# [What is expected]
Answer these questions from the post below about the two meanings of "bow":
(a) What was the collection of music called?
(b) According to the writer, what is required to be good at archery?
(c) What has taken the writer a lifetime to learn?

# [Quoted passage]

--- START ---

Thursday, January 7, 2021

Bows Or Bows

I was listening to music, in this case Carlos Nikai. He had done something interesting to me, by playing with some traditional Japanese musicians. The collection of music was called, “The Island of Bows.” I read it like bows and arrows. The title seemed off to me. It was only later that I realized my mistake. Then came a fascination. I had inadvertently come across two different words that were spelled alike. That cast me into a creative reverie. This is a facet of that moment.

 

I delighted by finding these two words with such different meanings. One is a gesture, an act of deference, a way of honoring the ineffable in another. The other, an instrument for projecting control, designed to assert one’s will, and change what is. It seemed to me, they couldn’t be more different, yet they shared something in common.

 

For some reason, I began playing with them. Whether a bow or a bow, is to me, the difference between inside, or outside. A bow to the mysterious is also an act of reverence to Mystery wherever it appears, including, and especially, within.  Whereas, a focus outside oneself is what is required to be good at archery. The essential foci of each is dramatically different.

 

I was also captivated by the way each of them reflected a totally different way of being. Inside/outside. I thought of all the times I’ve tried to alter the world by projecting my will. I’ve suffered a lot because of my stubborn determination to make the world different than it is. I’ve also accomplished more than I know. I keep doing it. Paying the price of suffering just for the moments when I get to make some difference. Moments, I know exist, even though I cannot always recognize them. Moments, I do recognize, that hurt me and others.

 

Conversely, the more reverence I have, the more I bow down to Life, the more I am able to live in harmony. Bowing, for me, as a human male, has taken a lifetime to learn. I know I’m still learning. It took a long time for me to get that I had to look around inside, at what I could see, and revere there, then I could perceive and bow to in others. Bowing, to me, has a very internal dimension.  Not to mention, how much arrogance and hubris I have to overcome, just to remember that bowing is an option.

--- END ---

# [Recorded information]
--- START ---

First-principles data

| Formula | Space group | Case | Theory | Remark | Result |
|---|---|---|---|---|---|
| P at the Σ5 (001) twist grain boundary in fcc Rh | - | interstitial, 2.77 solute atoms per nm² | LAK + Landauer transport | the same calculation in r2SCAN missed its lab check on pure metals' clean boundaries; the solute changed the boundary's structure; the functionals differ widely on the added resistance; may not be converged | segregation-induced change in GB specific resistance 0.065 fΩ m²; areal resistance 0.440 fΩ m²; mean electron reflection probability 51.4 %; areal Landauer conductance 1.167 ×10¹⁵ S/m² |
| a free-standing (101) film of 5 cation layers cut from tetragonal (P42/nmc) ZrO2 | - | indexed on a 3.6 × 3.6 × 5.2 Å cell, with 5 H2O taken up on each face per 45 Å² cell | r2SCAN+rVV10 | not checked against measurements; some molecules are loosely bound and turn easily; sensitive to the arrangement of H | Δd_1,2/d_bulk (cation layers counted from the higher-vacuum-level face) 0.9 %; Δd_2,3/d_bulk (cation layers counted from the higher-vacuum-level face) 0.4 %; Δd_3,4/d_bulk (cation layers counted from the higher-vacuum-level face) 0.4 %; Δd_4,5/d_bulk (cation layers counted from the higher-vacuum-level face) 1.0 % |
| amorphous In-Ga-Zn oxide (In:Ga:Zn = 5:1:3) | - | In atom (bonded to 6 O; 3.61 Å from the defect) at an O vacancy (charge +2; the missing O was bonded to 3 In and 1 Zn; nearest metals Zn at 2.1 Å, In at 2.5 Å, In at 2.8 Å, In at 2.9 Å and Zn at 3.2 Å) | LAK on r2SCAN geometries | such values missed their lab check, which had only other elements; a learned potential made the glass; includes a lasting rearrangement of the glass | ¹¹⁵In quadrupolar coupling constant C_Q -307 MHz |
| the transition state of the gas-phase abstraction Hf(N(CH3)2)4 + H → Hf(CH3NCH2)(N(CH3)2)3 + H2 | - | doublet path | ωB97X-D3(BJ) | - | d(C–H) of the breaking bond 1.25 Å; C–H Mayer BO (bond being broken) 0.63; H–H distance of the bond being formed 1.08 Å; Mayer bond order (MBO) of the H–H bond being formed 0.34 |
| molybdenum disilicide | I4/mmm | substrate-free layer, 1.81 nm thick, parallel to the (110) plane, 8 atomic layers, with 5.6 O atoms/nm² adsorbed in an ordered layer on the top face | r²SCAN | - | relaxed interlayer spacing d_1,2 (layers numbered from the top) 2.228 Å; relaxed interlayer spacing d_2,3 (layers numbered from the top) 2.265 Å; relaxed interlayer spacing d_3,4 (layers numbered from the top) 2.264 Å |
| Ni2TaAl | Fm-3m | - | r2SCAN + spin-orbit coupling | not checked against measurements; the lattice has imaginary phonons at 295 K in one or more functionals | ρ₀λ figure of merit in the constant-mean-free-path approximation 12.0 ×10⁻¹⁶ Ω m² |
| gaseous SnCl3I | - | - | ωB97X-D3(BJ) | - | permanent electric dipole moment (μ) 1.53 D |
| Al-terminated θ-CuAl2(110) with one adsorbed S atom per cell | - | cut with its top layer 1.35 Å above the next (Al) layer, termination variant 1, 163 Å² surface cell | r²SCAN | - | average Al-S bonding distance, added atoms to substrate atoms 2.23 Å |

First-principles data

MS2 run on GaTaO4 (space group Cmmm), +1% uniaxial strain along [010] finished: volume = 11.0 Å³/atom
PBEsol run on sodium yttrium sulfide NaYS₂ (space group I4₁/amd, #141) finished: volume = 21.6 Å³/atom; vs experiment: NaYS2 (R-3m): volume = 22.49 Å³/atom (302 K, diffraction)
r²SCAN run on NaLiRaSnSe₄ (space group I4̄, #82) finished: volume = 29.5 Å³/atom
LDA run on strontium ruthenium nitride Sr₂RuN₂ (space group I4/mmm, #139) finished: volume = 18.0 Å³/atom
PBEsol run on Ag₂CuSiTe₄ (space group I4̄2m, #121), +3% uniaxial strain along [001] finished: volume = 27.9 Å³/atom
vdW-DF3-opt1 run on Sr2SnSe3 (space group P-3m1) finished: volume = 28.9 Å³/atom
revTPSS run on Cd₂MgSeTe₂ (space group P3m1, #156) finished: volume = 32.5 Å³/atom
PBEsol run on Mg₂Sc₂MoWO₈ (space group C2/m, #12), at 15 GPa (remark: not the ground state) finished: volume = 10.5 Å³/atom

--- END ---

# [Completed task]
(a) "The Island of Bows."
(b) A focus outside oneself.
(c) Bowing.